The PIP covers what needs to be done, but not the cost. Local conditions and the resources of individual licensees affect costs, so these are calculated by the licensee. Variables include region, choice of materials, cost of labor and supplies and more. Elements of the PIP include:
- Plumbing and electrical systems
- Mechanical systems
- Guest rooms and corridors
- Bathrooms
- Elevators and stairways
- Meeting rooms
- Fitness centers/swimming pools/recreational facilities
- Security, safety and communications systems
- Food and drink facilities
- Landscaping
- Parking areas
- Interior and exterior lighting
- Signage
- Front desk and back-of-house functional areas
Elements like signage, lighting, furnishing and fixtures are foundational. Elements like energy-efficient equipment upgrades are now entering the equation as well.
Negotiating PIPs
Most hotel chains minimize negotiations on the PIP because their goal is to maintain brand standards. However, assuming the brand is willing to have your hotel in their system, there may be a little negotiating room.
- Sometimes the PIP contains an item that violates local building codes or is physically impossible and the brand may negotiate alternative solutions.
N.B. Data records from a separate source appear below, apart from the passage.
Computed values

According to r²SCAN, La5AuSi2 [I4/mcm, #140] has a stiffness coefficient c11 of 93.5 GPa, a stiffness coefficient c12 of 41.6 GPa, a stiffness coefficient c13 of 38.3 GPa, a stiffness coefficient c33 of 53.2 GPa, a stiffness coefficient c44 of 14.1 GPa and a stiffness coefficient c66 of 14.8 GPa.
At the r²SCAN+U+rVV10 level, ordered VI1.5Br0.5 [C2/m, #12] shows an electric field gradient (EFG) Vzz at bromine nuclei of -6.12 ×10²¹ V/m², an asymmetry parameter η of the Br EFG tensor of 0.56, a size of the Br NMR quadrupolar coupling CQ of 45.7 MHz and a maximum bromine nuclear quadrupole resonance (NQR) frequency of 24.0 MHz.
According to r²SCAN, LaY2Pt [Pnma] has a shortest La–Pt distance of 2.86 Å and a shortest Y–Pt distance of 2.87 Å.
According to r²SCAN, Suzuki phase Li6MgBr8 has an occupation n_4p per Br atom of 5.7 and an occupied Br 4p band centre relative to the VBM of -1.29 eV.
At the r²SCAN level, Y2CuGa2Ge [P-6m2, #187] shows a bulk modulus B0 of 87 GPa.
According to r²SCAN, Th2Pd2In [P4/mbm, #127] has a DOS at EF of 0.70 per eV per atom.
According to r²SCAN, monoclinic sodium antimony disulfide [C2/c, #15] has a bulk modulus B0 of 26 GPa.
According to r²SCAN+rVV10, C32H32N2O4S4 [P-1, #2] has a computed bandgap energy of 1.31 eV.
DFT results

InN(0001)-(2×2)-In_ad, clean surface, neutral O atom on N's site, lateral cell area of 1.30 nm² by r2SCAN+rVV10 (remark: the polar slab has an unscreened field) → mean O–host bond length with O one atomic layer below the topmost layer 2.29 Å, mean length of the O atom's bonds to the host (in the fourth atomic layer) 2.22 Å, average O–host bond length for O in the sixth atomic layer 2.22 Å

- A professional review may uncover opportunities for value engineering from the exact requirement of the PIP and the brand may be open to recommended alternatives.
- PIPs include subjective items and substitution may be considered, if the item is not a brand identifier.
- There may be a requirement in the PIP that hasn’t been fully tested by the brand or is not readily available to install and the brand may consider alternatives of equal quality.
- While it is cost effective to do many aspects of a PIP at once, some elements may not need to be implemented immediately; the brand may negotiate a grace period that lets you spread the costs over a few years, especially when you are bringing a new hotel under the brand flag.
- Recognize that partial or delayed implementation of a PIP may not be in your best interest because the market will not necessarily accept a hotel under a new flag unless it meets or exceeds expectations.
- Sometimes an influential experienced management company partner or investor is better positioned to negotiate than a new one-hotel licensee.
- Branding comes with time boundaries. Once you contract with the brand to implement a PIP, it must be completed within the contracted time frame.